◆ **Exercise requirements**
Find the line containing "Al 2.285 0.211 8.481" in the records below. Copy exactly that line and each one after it, ending at the line containing "Al 6.318 3.606 10.451", and nothing more.

◆ **Data shown**
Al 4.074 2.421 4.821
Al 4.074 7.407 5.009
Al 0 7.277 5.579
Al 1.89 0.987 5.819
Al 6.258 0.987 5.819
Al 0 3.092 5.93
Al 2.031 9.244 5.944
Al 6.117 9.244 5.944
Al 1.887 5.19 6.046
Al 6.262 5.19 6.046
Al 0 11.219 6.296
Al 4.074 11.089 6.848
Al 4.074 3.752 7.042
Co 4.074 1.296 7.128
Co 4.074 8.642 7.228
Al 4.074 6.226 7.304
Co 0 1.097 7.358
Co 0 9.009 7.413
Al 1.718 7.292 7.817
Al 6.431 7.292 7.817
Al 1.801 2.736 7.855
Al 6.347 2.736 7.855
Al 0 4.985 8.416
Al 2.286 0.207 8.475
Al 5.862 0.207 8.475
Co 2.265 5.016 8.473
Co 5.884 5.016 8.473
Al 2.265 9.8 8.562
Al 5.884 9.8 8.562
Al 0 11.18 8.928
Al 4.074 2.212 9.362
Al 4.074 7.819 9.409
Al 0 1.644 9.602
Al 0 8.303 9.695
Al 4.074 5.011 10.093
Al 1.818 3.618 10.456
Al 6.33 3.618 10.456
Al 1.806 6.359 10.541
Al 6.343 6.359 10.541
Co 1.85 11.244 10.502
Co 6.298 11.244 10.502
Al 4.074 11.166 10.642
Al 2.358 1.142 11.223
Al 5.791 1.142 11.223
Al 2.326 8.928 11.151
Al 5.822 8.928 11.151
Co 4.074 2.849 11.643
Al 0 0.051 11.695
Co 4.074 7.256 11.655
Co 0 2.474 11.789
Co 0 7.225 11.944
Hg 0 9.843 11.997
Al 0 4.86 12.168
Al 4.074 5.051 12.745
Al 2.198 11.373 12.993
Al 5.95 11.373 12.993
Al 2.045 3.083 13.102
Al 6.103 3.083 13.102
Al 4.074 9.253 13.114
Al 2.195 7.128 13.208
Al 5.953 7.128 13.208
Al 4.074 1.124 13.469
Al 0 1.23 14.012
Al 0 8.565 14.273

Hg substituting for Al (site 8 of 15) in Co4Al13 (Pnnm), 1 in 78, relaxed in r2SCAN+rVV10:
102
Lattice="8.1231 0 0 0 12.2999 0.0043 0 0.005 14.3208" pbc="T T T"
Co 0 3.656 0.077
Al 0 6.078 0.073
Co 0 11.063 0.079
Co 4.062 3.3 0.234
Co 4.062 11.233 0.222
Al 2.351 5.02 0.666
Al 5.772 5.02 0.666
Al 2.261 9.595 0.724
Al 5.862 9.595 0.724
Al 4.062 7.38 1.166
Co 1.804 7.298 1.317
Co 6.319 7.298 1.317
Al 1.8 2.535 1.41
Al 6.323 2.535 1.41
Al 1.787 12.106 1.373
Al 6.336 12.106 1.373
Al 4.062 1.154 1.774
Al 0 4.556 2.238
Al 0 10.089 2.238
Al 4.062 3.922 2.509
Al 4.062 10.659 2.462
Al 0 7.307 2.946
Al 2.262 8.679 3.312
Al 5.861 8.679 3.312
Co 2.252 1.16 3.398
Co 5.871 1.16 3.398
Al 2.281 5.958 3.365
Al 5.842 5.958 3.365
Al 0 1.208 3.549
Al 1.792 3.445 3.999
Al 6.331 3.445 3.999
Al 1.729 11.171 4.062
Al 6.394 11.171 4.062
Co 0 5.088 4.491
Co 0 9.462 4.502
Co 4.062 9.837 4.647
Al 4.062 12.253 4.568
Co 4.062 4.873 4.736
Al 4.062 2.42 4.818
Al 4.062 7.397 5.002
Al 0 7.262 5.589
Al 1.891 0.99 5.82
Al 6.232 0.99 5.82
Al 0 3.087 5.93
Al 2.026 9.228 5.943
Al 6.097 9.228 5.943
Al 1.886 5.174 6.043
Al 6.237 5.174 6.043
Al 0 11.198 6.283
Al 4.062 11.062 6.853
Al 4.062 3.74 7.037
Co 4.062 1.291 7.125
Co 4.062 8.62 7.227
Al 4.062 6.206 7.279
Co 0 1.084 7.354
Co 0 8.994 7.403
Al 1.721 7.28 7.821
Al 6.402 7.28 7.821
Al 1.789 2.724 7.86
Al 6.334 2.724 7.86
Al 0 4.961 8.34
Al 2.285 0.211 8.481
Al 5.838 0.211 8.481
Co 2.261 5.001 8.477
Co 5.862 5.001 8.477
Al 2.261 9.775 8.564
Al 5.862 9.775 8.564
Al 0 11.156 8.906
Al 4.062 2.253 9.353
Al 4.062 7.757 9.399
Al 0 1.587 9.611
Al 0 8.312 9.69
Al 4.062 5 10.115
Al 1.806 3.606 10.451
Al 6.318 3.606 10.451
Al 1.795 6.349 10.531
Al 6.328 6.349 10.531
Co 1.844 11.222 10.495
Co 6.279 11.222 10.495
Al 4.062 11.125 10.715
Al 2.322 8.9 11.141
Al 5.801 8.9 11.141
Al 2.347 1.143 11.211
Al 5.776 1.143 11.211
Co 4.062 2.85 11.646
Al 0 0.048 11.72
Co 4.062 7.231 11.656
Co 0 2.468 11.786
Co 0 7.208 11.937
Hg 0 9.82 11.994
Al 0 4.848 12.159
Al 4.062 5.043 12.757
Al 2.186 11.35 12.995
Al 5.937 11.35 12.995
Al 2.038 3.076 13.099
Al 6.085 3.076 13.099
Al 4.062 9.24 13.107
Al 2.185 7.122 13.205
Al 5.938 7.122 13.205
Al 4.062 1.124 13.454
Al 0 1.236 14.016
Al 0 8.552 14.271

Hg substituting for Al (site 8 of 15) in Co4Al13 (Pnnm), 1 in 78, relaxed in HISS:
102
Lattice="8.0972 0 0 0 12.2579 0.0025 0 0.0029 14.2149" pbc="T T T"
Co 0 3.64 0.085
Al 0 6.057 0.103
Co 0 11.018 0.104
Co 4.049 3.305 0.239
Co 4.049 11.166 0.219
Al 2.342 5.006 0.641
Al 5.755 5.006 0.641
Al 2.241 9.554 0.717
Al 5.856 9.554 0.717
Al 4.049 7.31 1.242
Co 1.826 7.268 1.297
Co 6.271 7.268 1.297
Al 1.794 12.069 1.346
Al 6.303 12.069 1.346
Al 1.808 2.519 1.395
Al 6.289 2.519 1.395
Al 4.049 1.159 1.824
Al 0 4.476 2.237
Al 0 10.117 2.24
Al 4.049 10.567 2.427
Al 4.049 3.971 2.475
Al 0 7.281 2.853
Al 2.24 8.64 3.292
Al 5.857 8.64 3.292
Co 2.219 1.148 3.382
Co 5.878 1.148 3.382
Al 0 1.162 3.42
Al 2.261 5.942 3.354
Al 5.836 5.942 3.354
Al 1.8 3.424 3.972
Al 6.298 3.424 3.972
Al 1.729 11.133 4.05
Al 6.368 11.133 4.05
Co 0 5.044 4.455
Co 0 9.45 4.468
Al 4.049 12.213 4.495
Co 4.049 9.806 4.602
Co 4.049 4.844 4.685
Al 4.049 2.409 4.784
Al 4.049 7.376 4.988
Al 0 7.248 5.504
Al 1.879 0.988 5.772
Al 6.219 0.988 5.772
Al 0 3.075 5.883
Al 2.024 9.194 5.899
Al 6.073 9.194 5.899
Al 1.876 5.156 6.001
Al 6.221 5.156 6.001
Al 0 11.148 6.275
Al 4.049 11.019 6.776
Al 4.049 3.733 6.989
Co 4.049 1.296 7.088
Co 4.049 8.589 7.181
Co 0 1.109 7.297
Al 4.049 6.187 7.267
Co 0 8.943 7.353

◆ **Response to this exercise**
Al 2.285 0.211 8.481
Al 5.838 0.211 8.481
Co 2.261 5.001 8.477
Co 5.862 5.001 8.477
Al 2.261 9.775 8.564
Al 5.862 9.775 8.564
Al 0 11.156 8.906
Al 4.062 2.253 9.353
Al 4.062 7.757 9.399
Al 0 1.587 9.611
Al 0 8.312 9.69
Al 4.062 5 10.115
Al 1.806 3.606 10.451
Al 6.318 3.606 10.451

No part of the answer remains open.